Giving Compass' Take:

• The Straight Times in Singapore reports on how the region's network of young entrepreneurs are pursuing investments that align with their values, despite a financial culture that tends to silo such a strategy.

• What does this mean for the global shift of impact investing in general? And how does it relate to the millennial entrepreneurs in the US, who are also looking to align corporate spending with social missions?

Here's a general overview of philanthropy in Asia and its vast potential.

Asian private investors, particularly family offices, typically view investment and philanthropy as separate. But millennials are actively making social change through business. With 35 per cent of Asia's wealth expected to be in the hands of millennials in the next five to seven years, it is expected that ESG, or environmental, social and governance issues will factor more into investing decisions.

With Asia's share of the world's ultra-wealthy population growing nearly 10 per cent in 10 years, there are now more billionaires on this continent than in the United States and it is set to have the world's largest concentration of wealth in four years. But critical issues relating to climate action, education and wealth disparity need to be addressed, with Asia having one of the largest wage gaps globally.

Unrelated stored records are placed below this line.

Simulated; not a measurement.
{"formula": "V4W5Mo", "space_group": "C2/m", "property": "optical response and colour of a metal", "method": {"name": "r²SCAN", "program": "dft", "known_error": "In our tests on 21 metals, its reflectance near 633 nm missed the measured one by 4 percentage points in the median, but by 19 to 28 in copper, TiN and AuAl₂, and in an earlier test by 38 in VN."}, "notes": ["The spectrum is that of independent particles, without local fields or spin–orbit coupling. The free electrons' damping isn't calculated, but taken as 0.1 eV. The transitions between bands are smeared by 0.1 eV, and their lifetimes, which would smooth peaks and dips, are left out.", "A reflectance is a flat surface's at normal incidence, and the colour is that of its mirror reflection in daylight. They and ε are means over polarisations. The film is free-standing and has that mean ε, and the sunlight is AM1.5G. The sphere is far smaller than the wavelength, and a value for a range is a mean over photon energy.", "The lowest plasmon is taken as the first energy at which ε₁ rises through zero with an ε₂ under 2, or under 5 if that zero is sharp. The strongest peak of energy loss can lie far higher. Over 8 eV ε₁ often grazes zero, so the plasmon can be many eV wide, and another zero could have counted. Its energy hasn't been tested against measurement."], "values": {"unscreened_plasma_energy_of_free_electrons_eV": 6.06, "least_unscreened_plasma_energy_over_polarisations_eV": 5.84, "polarisation_of_plasmon_and_onset": "none, as they are those of the mean ε", "lowest_plasmon_eV": 10.85, "interband_onset_eV": null, "reflectance_percent": {"450 nm": 55, "550 nm": 56, "633 nm": 59, "650 nm": 60}, "permittivity_at_633_nm": {"ε1": -1.7, "ε2": 26}, "interband_ε2": {"0.5 eV": 65, "0.75 eV": 41, "1 eV": 33, "1.25 eV": 33, "1.5 eV": 31, "2 eV": 25, "3 eV": 19, "5 eV": 21}, "plasmonic_quality_−ε1/ε2_at_633_nm": 0.06, "colour_CIELAB": {"L*": 80, "a*": 1, "b*": 2, "C*": 2}, "sunlight_absorbed_by_an_opaque_piece_percent": 36, "daylight_through_a_10_nm_film_percent": 18, "width_of_hyperbolic_range_eV": 0.0, "absorption_of_a_small_sphere_in_water_um2_per_um3": {"400 to 700 nm": 11, "700 to 1350 nm": 4.2}, "mean_interband_ε2_from_800_to_2500_nm": 37}, "structure": {"cell": {"a": 12.698, "b": 4.42, "c": 5.323, "beta": 97.38}, "sites": [["V", "4i", 0.2014, 0, 0.9017], ["V", "4i", 0.4002, 0, 0.3003], ["W", "2a", 0, 0, 0], ["W", "4i", 0.2011, 0, 0.3997], ["W", "4i", 0.3988, 0, 0.8035], ["Mo", "2c", 0, 0, 0.5]], "relaxed_in": "r²SCAN", "starting_structure": "a calculated one from the Alexandria database"}, "ground_state": {"method": "r²SCAN", "program": "dft", "energy_above_hull_meV_per_atom": 18, "magnetic_order": "none"}, "notes_on_the_results": {"notes": ["The free electrons' plasma energy is 6.06 eV (6.3 at 10° from c, 6.0 along b and 5.8 at 18° from a). The mean ε₁ first rises through zero at 2.19 eV, but with an ε₂ of 24 that is too damped to count as a plasmon. The lowest zero that is sharp, or has little loss, is the plasmon at 10.85 eV.", "Up to 8 eV, the mean ε₂ of the transitions between bands has a local peak of 24 at 4.5 eV. It is already over 1 at 0.3 eV, the lowest energy that is looked at, so no onset is given. A clear window, in which it stays under 1 just above the plasmon, is looked for only where the plasmon lies under 5 eV.", "The absorption of a small sphere of it in water has no strong, clear peak between 0.5 and 5 eV, but rises to 24 μm² per μm³ by 5 eV. The sphere's plasmon needs ε₁ near −3.5 and a small ε₂.", "From 4.08 eV to 4.65 eV, ε₁ is negative for one polarisation and positive for another, and that is the widest of several such stretches. But to count as hyperbolic it has to be larger in size than ε₂ in both, and no such range is 0.05 eV wide. Within that stretch it comes nearest at 4.36 eV, where ε is −2.9 + 25i at 10° from a and 2.6 + 23i along b."]}, "run_times": {"this_property": ["r²SCAN single point with independent-particle optics (10 atoms, 420 k-points, 210-point k-mesh for the optics, 166 bands, k·p interpolation between the k-points): 64 s on 16 vCPUs (AMD EPYC)."]}}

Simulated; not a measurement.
{"formula": "MgCd4Te5", "space_group": "I-4m2", "property": "point defect", "of": {"defect": "In on Cd's site", "site": ["Cd", "4e", 0, 0, 0.1997]}, "method": {"name": "r²SCAN+rVV10 supercell at one k-point, searched from several starting structures in PBEsol, corrected for its size, and set against HSE06's band edges", "program": "VASP 6.6.1, with our DFT code for the band edges and the permittivity, and pydefect 0.10.1 for the correction", "known_error": "Twenty donors' levels were 0.15 eV from measured ones on average, but the seven deeper than 0.1 eV were 0.4 off and the worst 1.4; formation energies were 0.5 eV off for Schottky and Frenkel pairs, nearly all in halides, and a like calculation of neutral oxygen vacancies was 0.8 eV off."}, "notes": ["Charges from +1 to −1 were calculated, in a supercell of 50 atoms whose images lie 10.3 Å apart. There, at one mean-value k-point, away from Γ, VASP relaxed twelve defect structures with PBEsol, and then, with r²SCAN+rVV10, the best at each charge that the defect held. A relaxation stops, often at its first step in the second functional, once it is predicted to gain under 4 meV more in the first or 8 meV in the second, and that gain is counted. One that runs out of steps may have up to 50 meV left. The size correction (after Kumagai and Oba) uses a static permittivity of 9.6 to 9.7 by axis. Of two sites it is on the one that is lowest at a charge of +1, by 0.03 eV in PBEsol. Its other charges were started only there, and on another site its levels may differ.", "Only the nearest neighbours are listed, so longer bonds may be left out.", "The remaining notes are on the crystal's structure and ground state.", "The gap in r²SCAN+rVV10 is typically 20 to 30% too narrow, by our tests.", "With spin–orbit coupling a gap in r²SCAN+rVV10 is usually too narrow, so it needn't be nearer the real one than the gap without."], "caution": "Some of these results are doubtful; see the notes after them.", "structure": {"cell": {"a": 4.602, "c": 32.477}, "sites": [["Mg", "2a", 0, 0, 0], ["Cd", "4e", 0, 0, 0.1997], ["Cd", "4e", 0, 0, 0.4009], ["Te", "2c", 0, 0.5, 0.25], ["Te", "4f", 0, 0.5, 0.0484], ["Te", "4f", 0, 0.5, 0.6494]], "relaxed_in": "r²SCAN+rVV10", "starting_structure": "a calculated one, made by putting other elements into a structure from the Materials Project or the Crystallography Open Database and relaxing it with the learned potential PET-OMat"}, "values": {"host_band_gap_eV": 1.86, "stable_charges": [1, 0], "further_charges_may_be_stable": true, "transition_levels": [{"charges": "+1/0", "above_valence_band_eV": null, "below_conduction_band_eV": null}], "formation_energy_with_fermi_level_at_valence_band_top_eV": {"+1": -0.9, "0": null, "-1": 2.75}, "formation_energy_with_fermi_level_in_mid_gap_eV": 0.03, "growth_for_these_energies": {"favours_the_defect": "most", "chemical_potentials_from_elements_at_0_K_eV": {"In": -0.01, "Cd": -0.16}, "in_equilibrium_with": ["solid CdTe from the Materials Project", "solid InTe (structure by analogy)"]}, "unpaired_electrons": {"+1": 0, "0": 1}}, "ground_state": {"method": "r²SCAN+rVV10", "program": "our DFT code", "energy_above_hull_meV_per_atom": 1, "magnetic_order": "none"}, "notes_on_the_results": {"notes": ["Aligned by the mean electrostatic potential, HSE06's valence-band top lies 0.23 eV below r²SCAN+rVV10's, and its conduction-band bottom 0.16 eV above r²SCAN+rVV10's, whose gap is 1.47 eV with the supercell's settings. These values leave out spin–orbit coupling, which narrows the ground state's gap by 0.25 eV. Unless it is said below, a deep level stays put while those edges move, so its depth changes by that edge's shift.", "It isn't known whether the defect can turn negative.", "At a charge of +1, it has 4 Te at 2.83 Å, where Cd had 4 Te at 2.82 Å. At a charge of 0 the defect has the localised electron. 34% of its orbital is on one In, with 47% in all on four Te nearby. The In's 4 bonds to Te, of 2.83 Å, lengthen by 0.12 Å.", "At a charge of −1 it or the atoms near it can rearrange, but the best such structure that was found misses being stable by 0.00 eV where it comes nearest: it has 4 Te at 3.04 to 3.70 Å and 3 Cd at 3.26 to 3.28 Å, where Cd had 4 Te at 2.82 Å (of which 1 Te is now 4.44 Å away), and lies 2.0 Å off the site.", "These energies put the crystal 1 meV per atom above its competing phases of other formulas, which is within the functional's error, so it is taken as level with them, which narrows the chemical potentials' range or fixes them.", "These further numbers aren't settled. The distortion that traps the electron costs 0.35 eV, so that its light would peak at 1.44 eV.", "At a charge of 0 the electron is loosely trapped. In our tests such ones came out up to 1.1 eV deeper than in HSE06, so that charge's energy and levels aren't settled.", "These numbers aren't settled, and are only for information. With the Fermi level at the valence-band top, the formation energy came out at 0.88 eV at a charge of 0. A localised carrier's energy is from an orbital of the distorted cell without it, and moves with its band edge from r²SCAN to HSE06. Counted from the valence-band top, the runs put the level (+1/0) at 1.78 eV.", "With the Fermi level less than 0.90 eV above the valence-band top its energy is below zero, so it would form until it had pushed the Fermi level back."]}, "run_times": {"this_property": ["Our DFT code, r²SCAN single point, 2 runs (10 atoms): 7 s (25 k-points) and 15 s (128 k-points) on 4 vCPUs (Intel Xeon Platinum 8488C).", "Our DFT code, r²SCAN single point with band energies, 3 runs (10 atoms): from 10 s (25 k-points, bands at 3 k-points) to 24 s (25 k-points, bands at 49 k-points) on 4 vCPUs, summing to 45 s.", "Our DFT code, HSE06 single point (10 atoms, 25 k-points): 37 s on 16 vCPUs (AMD EPYC).", "Our DFT code, r²SCAN DFPT Γ-point phonons, permittivity and Born charges with their ground state (10 atoms, 49 k-points, 200-point k-mesh for the density and further k-points of its own for the field's response): 3.2 min on 4 vCPUs (AMD EPYC 9R45).", "pydefect, finite-size charge corrections, 17 runs: 2 to 5 s each on 4 vCPUs, summing to 48 s.", "Its runs, timed or not, include those on the perfect crystal, and any on an element, but not those behind its hull of competing phases."]}}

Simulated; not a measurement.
{"formula": "MgNb3Co8", "space_group": "P3m1", "property": "relaxed structure and formation energy", "method": {"name": "r²SCAN", "program": "dft", "known_error": "On magnetic metals in our tests, it missed measured formation enthalpies by 0.08 eV per atom and volumes by 2% on average. Its competing phases and elements may have used any of our builds. Put on one zero, their energies agreed within 0.13 meV per atom in nine of ten, but about one magnetic run in fifty ended in another state."}, "notes": ["A learned potential took the relaxation's first steps, and DFT finished it. No distortion of lower symmetry was looked for, except any that an order of spins or orbitals brings, so the crystal may be unstable against one.", "The hull is built from a list of measured and predicted phases of these elements, in the same method. Most of those were relaxed by a learned potential and then loosely by DFT, which in a few left the potential's cell as it was.", "In our tests the cohesive energies of 22 transition metals missed by 0.4 eV per atom on average, and a compound carries its elements' errors in proportion.", "The states at the Fermi level are averaged over about 0.1 eV.", "A label such as Nb1 counts that element's sites, in the structure's order.", "The formation energy is relative to hcp Mg, bcc Nb and ferromagnetic fcc Co (lower in r²SCAN than its usual form).", "Our list of phases has no other structure of this formula, so none was compared.", "r²SCAN puts the magnetic metals Cr, Fe and Co too low in energy beside many of their compounds, so one that has been made can seem unstable, most of all where that element is among its competing phases. In our tests, the formation energies of CoSb, Co₂P, Zr₂Co, HfCo₂, FeGe, FeSi and Cr₃Si lay about 0.1 to 0.2 eV per atom above measured ones, but those of Pt's alloys with Cr or Fe (CrPt₃, FePt, FePt₃ and Fe₃Pt) lay about as far below.", "r²SCAN can give a metal moments that are too large, or that the real one lacks, and can choose the wrong order."], "values": {"formation_energy_eV_per_atom": -0.045, "energy_above_hull_meV_per_atom": 18, "cohesive_energy_eV_per_atom": 4.95, "band_gap_eV": 0.0, "states_at_fermi_level_per_eV_per_atom": 0.98, "unenhanced_sommerfeld_coefficient_mJ_per_K2_per_mol_of_atoms": 2.31, "density_g_per_cm3": 8.24, "volume_Å3_per_atom": 13.01, "magnetic_order": "ferromagnetic", "kind_of_order_is_decided_in_this_method": true, "net_moment_μB_per_formula_unit": 13.53, "dimensions_of_bonding": 3, "is_polar": true, "nearest_neighbours_Å": {"Co–Co": 2.36, "Nb–Co": 2.79, "Mg–Co": 2.8}, "neighbours": {"Mg": "12 Co (3 at 2.80 and 9 at 2.81 Å) and 4 Nb (3 at 2.95 and 1 at 2.99 Å)", "Nb1": "12 Co (3 at 2.79, 3 at 2.80 and 6 at 2.83 Å), 3 Nb at 2.92 Å and 1 Mg at 2.99 Å", "Nb2": "12 Co (6 at 2.80 and 6 at 2.83 Å) and 4 Nb (3 at 2.92 and 1 at 2.93 Å)", "Nb3": "12 Co (6 at 2.79, 3 at 2.82 and 3 at 2.84 Å), 1 Nb at 2.93 Å and 3 Mg at 2.95 Å", "Co1": "6 Co at 2.42 Å and 6 Nb at 2.80 Å [icosahedron]", "Co2": "6 Co at 2.41 Å, 3 Mg at 2.81 Å and 3 Nb at 2.82 Å [icosahedron]", "Co3": "6 Co at 2.36 to 2.43 Å, 4 Nb (1 at 2.80, 2 at 2.83 and 1 at 2.84 Å) and 2 Mg at 2.81 Å [icosahedron]", "Co4": "6 Co at 2.36 to 2.43 Å, 5 Nb (3 at 2.79 and 2 at 2.83 Å) and 1 Mg at 2.80 Å [icosahedron]"}, "lowest_mixture_of_other_formulas": [{"formula": "NbCo", "space_group": "Pm-3m", "share_of_atoms": 0.5, "formation_energy_eV_per_atom": -0.127, "structure_is_from": "the Materials Project"}, {"formula": "Co", "share_of_atoms": 0.417}, {"formula": "Mg", "share_of_atoms": 0.083}], "energy_above_that_mixture_meV_per_atom": 18}, "structure": {"cell": {"a": 4.788, "c": 7.867}, "sites": [["Mg", "1a", 0, 0, 0], ["Nb", "1a", 0, 0, 0.3796], ["Nb", "1b", "1/3", "2/3", 0.4979], ["Nb", "1b", "1/3", "2/3", 0.8707], ["Co", "1c", "2/3", "1/3", 0.4377], ["Co", "1c", "2/3", "1/3", 0.9386], ["Co", "3d", 0.4973, 0.5027, 0.1871], ["Co", "3d", 0.8359, 0.1641, 0.6891]], "relaxed_in": "r²SCAN", "before_relaxation": {"source": "a calculated one from the Alexandria database", "space_group": "P3m1", "cell": {"a": 4.77, "c": 7.769}, "sites": [["Mg", "1a", 0, 0, 0], ["Nb", "1a", 0, 0, 0.3673], ["Nb", "1b", "1/3", "2/3", 0.5118], ["Nb", "1b", "1/3", "2/3", 0.8819], ["Co", "1c", "2/3", "1/3", 0.4466], ["Co", "1c", "2/3", "1/3", 0.9447], ["Co", "3d", 0.4977, 0.5023, 0.1949], ["Co", "3d", 0.8359, 0.1641, 0.6911]]}}, "run_times": {"relaxation_and_ground_state": ["The learned potential PET-OMat, first guess at the structure, which DFT may not use (12 atoms): 9 s on 4 vCPUs (AMD EPYC).", "r²SCAN single point, 10 runs (12 atoms): from 16 s (75 k-points, spin-polarised) to 43 s (320 k-points, spin-polarised, light settings) on 4 vCPUs (AMD EPYC), summing to 4.8 min.", "r²SCAN single point, 16 runs (spin-polarised): from 14 s (12 atoms, 384 k-points, light settings) to 76 s (24 atoms, 256 k-points, light settings) on 16 vCPUs (AMD EPYC), summing to 8.8 min.", "r²SCAN relaxation, 4 runs (spin-polarised): from 20 s (12 atoms, 288 k-points, 6 steps) to 54 s (24 atoms, 144 k-points, 7 steps) on 16 vCPUs (AMD EPYC), summing to 2.5 min.", "r²SCAN single point, with its SCF unconverged (12 atoms, 320 k-points, spin-polarised, light settings): 5.0 min on 4 vCPUs (AMD EPYC).", "r²SCAN single point (12 atoms, 320 k-points, spin-polarised, light settings): 1.9 min on 16 vCPUs (AMD EPYC).", "r²SCAN single point with band energies (12 atoms, 864 k-points, bands at 190 k-points, spin-polarised): 58 s on 16 vCPUs (AMD EPYC).", "Together these used 4.4 vCPU-hours."]}}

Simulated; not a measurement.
{"formula": "FeZrTe", "space_group": "F-43m", "property": "lattice thermal conductivity", "of": {"temperature_K": 300}, "method": {"name": "the phonons' Boltzmann equation with three-phonon, four-phonon and isotope scattering, and wave-like tunnelling between branches, on forces from r²SCAN", "program": "The DFT code, phono3py 4.13 and FourPhonon 1.3, with our own scripts for the force constants", "known_error": "In our test of r²SCAN near 300 K on 44 crystals that are bonded in three dimensions, it lay typically 13% above single crystals' measured values and 50% above polycrystals', and one in ten was off by a factor of 2."}, "notes": ["The conductivity is a mean over directions, for the perfect lattice as it is at 0 K, whether or not that survives to this temperature.", "The force constants were fitted to the forces in 78 randomly displaced supercells, with Born charges found by perturbation theory with r²SCAN.", "The strongest bonds set the cubic forces' share, which says little of a loosely held atom.", "The carriers' medians are weighted by the heat that each mode carries, and that of the free path needn't be the product of the other two. These medians follow whichever modes still carry the heat, so more scattering can raise them.", "Branches are counted from the lowest at each wavevector.", "The phonons' mesh has 4,913 wavevectors, and a listed mode's share of the heat is that of all its equivalent wavevectors together. The modes nearest Γ also stand for the longer waves that the mesh misses, so their shares, and those of the lowest frequencies, depend on the mesh.", "Tunnelling between branches is in the conductivity, and is left out of the shares of the heat and of the medians.", "The grains' walls are taken to scatter every phonon.", "The crystal is taken as perfectly ordered, and any mixing of its elements on one kind of site, as in a solid solution, would usually lower the conductivity, and greatly if their masses differ widely.", "Wavevectors q are in the reciprocal axes of the conventional cell.", "The values leave out spin–orbit coupling.", "The remaining notes are on the crystal's structure and ground state.", "The gap in r²SCAN is typically 20 to 30% too narrow, by our tests.", "r²SCAN puts the magnetic metals Cr, Fe and Co too low in energy beside many of their compounds, so this crystal's energy above the hull may be too high."], "values": {"conductivity_W_per_m_K": 22, "isotopically_pure_conductivity_W_per_m_K": 24, "conductivity_in_100_nm_grains_W_per_m_K": 15, "frequency_below_which_heat_is_carried_in_100_nm_grains_cm-1": {"50%": 122, "90%": 192}, "percent_of_heat_by_the_lowest_three_branches_in_100_nm_grains": 79, "lattice_thermal_diffusivity_mm2_per_s": 11, "isochoric_heat_capacity_MJ_per_m3_K": 2.08, "heat_carriers": {"median_free_path_nm": 40, "median_speed_km_per_s": 3.1, "median_lifetime_ps": 12, "percent_of_heat_capacity_that_carries_half_the_heat": 5.2}, "frequency_below_which_heat_is_carried_cm-1": {"50%": 112, "90%": 185}, "percent_of_heat_by_frequency_cm-1": {"0 to 50": 16, "50 to 75": 10, "75 to 100": 15, "100 to 125": 19, "125 to 150": 18, "150 to 175": 6, "175 to 200": 9, "200 to 225": 3, "over 225": 2}, "percent_of_heat_by_branch": {"1": 19, "2": 28, "3": 37, "4": 8, "5": 3, "6": 2, "7 to 9": 3}, "modes_that_carry_the_most_heat": [{"branch": 3, "at": "q = (1/17, 1/17, 1/17)", "equivalent_wavevectors": 8, "frequency_cm-1": 30, "speed_km_per_s": 5.2, "lifetime_ps": 100, "percent_of_heat": 2.8}, {"branch": 3, "at": "q = (3/17, 1/17, 1/17)", "equivalent_wavevectors": 24, "frequency_cm-1": 61, "speed_km_per_s": 5.7, "lifetime_ps": 31, "percent_of_heat": 2.0}, {"branch": 3, "at": "q = (2/17, 0, 0)", "equivalent_wavevectors": 6, "frequency_cm-1": 39, "speed_km_per_s": 6.0, "lifetime_ps": 69, "percent_of_heat": 1.6}, {"branch": 3, "at": "q = (2/17, 2/17, 0)", "equivalent_wavevectors": 12, "frequency_cm-1": 50, "speed_km_per_s": 5.3, "lifetime_ps": 40, "percent_of_heat": 1.3}, {"branch": 3, "at": "q = (5/17, 3/17, 1/17)", "equivalent_wavevectors": 48, "frequency_cm-1": 103, "speed_km_per_s": 5.0, "lifetime_ps": 13, "percent_of_heat": 1.2}, {"branch": 3, "at": "q = (4/17, 2/17, 0)", "equivalent_wavevectors": 24, "frequency_cm-1": 81, "speed_km_per_s": 5.5, "lifetime_ps": 22, "percent_of_heat": 1.2}, {"branch": 3, "at": "q = (7/17, 3/17, 1/17)", "equivalent_wavevectors": 48, "frequency_cm-1": 134, "speed_km_per_s": 4.6, "lifetime_ps": 15, "percent_of_heat": 1.2}, {"branch": 1, "at": "q = (3/17, 1/17, 1/17)", "equivalent_wavevectors": 24, "frequency_cm-1": 32, "speed_km_per_s": 3.1, "lifetime_ps": 56, "percent_of_heat": 1.1}], "heat_capacity_weighted_anharmonic_linewidth_percent_of_frequency": 0.6, "cubic_forces_at_classical_thermal_displacements_percent_of_harmonic": 12, "four_phonon_percent_of_heat_carrying_phonons_scattering": 4, "tunnelling_percent_of_conductivity": 1}, "structure": {"cell": {"a": 6.056}, "sites": [["Fe", "4a", 0, 0, 0], ["Zr", "4c", 0.25, 0.25, 0.25], ["Te", "4d", 0.75, 0.75, 0.75]], "relaxed_in": "r²SCAN", "starting_structure": "a calculated one from the Alexandria database"}, "ground_state": {"method": "r²SCAN", "program": "dft", "energy_above_hull_meV_per_atom": 250, "magnetic_order": "none"}, "notes_on_the_results": {"notes": ["The conductivity would be 4% higher without four-phonon scattering, and 1% lower in the relaxation-time approximation.", "Our own correction for the longest sound waves, which phono3py's mesh samples poorly, gives 4% of the conductivity.", "By the fitted force constants, the lowest optical mode at Γ is 200 cm⁻¹, with 53% of its kinetic energy on Te, 36% on Zr and 11% on Fe; and the lowest mode of the waves that double the cell, at X, is 97 cm⁻¹, moving the atoms mostly along the wavevector, with 60% of its kinetic energy on Te and 40% on Zr. A mode can be low because its atoms are heavy, so these shares needn't show which atom is held most loosely.", "A separate calculation of its harmonic spectrum, by frozen waves, found no imaginary mode at its own wavevectors."]}, "run_times": {"this_property": ["Drawing of randomly displaced supercells: 1 s on 4 vCPUs (AMD EPYC).", "r²SCAN single point, 76 runs: from 9 s (18 atoms, 18 k-points) to 24 s (24 atoms, 24 k-points) on 4 vCPUs (AMD EPYC), summing to 22 min.", "r²SCAN single point, 6 runs (30 atoms): from 8 s (18 k-points) to 13 s (3×3×3 k-mesh) on 16 vCPUs (AMD EPYC), summing to 66 s.", "r²SCAN DFPT permittivity and Born charges with their ground state (3 atoms, 7×7×7 k-mesh, further k-points of its own for the field's response): 8 s on 4 vCPUs (AMD EPYC).", "phono3py and FourPhonon, phonon Boltzmann transport with three-phonon scattering and randomly sampled four-phonon processes, after a fit of force constants to given forces (3 atoms, 4,913 three-phonon q-points): 1.7 min on 16 vCPUs (AMD EPYC).", "Together these used 2.2 vCPU-hours."]}}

"We need to mobilize a tremendous amount of capital for some of the most pressing environmental and social issues today. As family offices are open to philanthropy and values-based investing, that seemed like a good place to start," said Mr Durrie Hassan, executive director of Visible Mission Ventures. "My family had the choice to start a foundation and be purely philanthropic, or explore impact investing and generate financial returns as well. This is the pilot to see if we will go fully in that direction."